From b0e7bb5ddc41c71103cc83fbcf5b452133bb700e Mon Sep 17 00:00:00 2001
From: Thomas Waldmann <tw@waldmann-edv.de>
Date: Tue, 9 Aug 2016 17:05:24 +0200
Subject: [PATCH 3/5] fixup: use thread-local buffer

start with 0 bytes length (saves memory in case lz4 is not used).
always grow when a bigger buffer is needed.
avoid per-call reallocation / freeing / garbage.
---
 borg/compress.pyx | 24 +++++++++++++++---------
 1 file changed, 15 insertions(+), 9 deletions(-)

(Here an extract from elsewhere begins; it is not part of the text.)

Relaxed structures: MgYTl

Films of MgYTl with (10-10) faces were cut to different thicknesses. Each has the bulk's composition, and bare surfaces. The in-plane lattice was held at the bulk's, and all atoms relaxed.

diff --git a/borg/compress.pyx b/borg/compress.pyx
index 1330fbf2f..13955a86b 100644
--- a/borg/compress.pyx
+++ b/borg/compress.pyx
@@ -1,3 +1,4 @@
+import threading
 import zlib
 try:
     import lzma
@@ -10,6 +11,17 @@ cdef extern from "lz4.h":
     int LZ4_compressBound(int inputSize) nogil
 
 
+thread_local = threading.local()
+thread_local.buffer = bytes()
+
+
+cdef char *get_buffer(size):
+    size = int(size)
+    if len(thread_local.buffer) < size:
+        thread_local.buffer = bytes(size)
+    return <char *> thread_local.buffer
+
+
 cdef class CompressorBase:
     """
     base class for all (de)compression classes,
@@ -66,11 +78,7 @@ class LZ4(CompressorBase):
     name = 'lz4'
 
     def __init__(self, **kwargs):
-        self.buffer = None
-
-    def _create_buffer(self, size):
-        # we keep a reference to the buffer until this instance is destroyed
-        self.buffer = bytes(int(size))
+        pass
 
     def compress(self, idata):
         if not isinstance(idata, bytes):
@@ -80,8 +88,7 @@ class LZ4(CompressorBase):
         cdef char *source = idata
         cdef char *dest
         osize = LZ4_compressBound(isize)
-        self._create_buffer(osize)
-        dest = self.buffer
+        dest = get_buffer(osize)
         with nogil:
             osize = LZ4_compress_limitedOutput(source, dest, isize, osize)
         if not osize:
@@ -101,8 +108,7 @@ class LZ4(CompressorBase):
         # allocate more if isize * 3 is already bigger, to avoid having to resize often.
         osize = max(int(1.1 * 2**23), isize * 3)
         while True:
-            self._create_buffer(osize)
-            dest = self.buffer
+            dest = get_buffer(osize)
             with nogil:
                 rsize = LZ4_decompress_safe(source, dest, isize, osize)
             if rsize >= 0:

From a360307938103e3dbd58b38b18c08df009f01ab4 Mon Sep 17 00:00:00 2001
From: Thomas Waldmann <tw@waldmann-edv.de>
Date: Mon, 8 Aug 2016 21:45:53 +0200
Subject: [PATCH 4/5] repo: do not put objects that we won't get, fixes #1451

we will not get() objects that have a segment entry larger than MAX_OBJECT_SIZE.
thus we should never produce such entries.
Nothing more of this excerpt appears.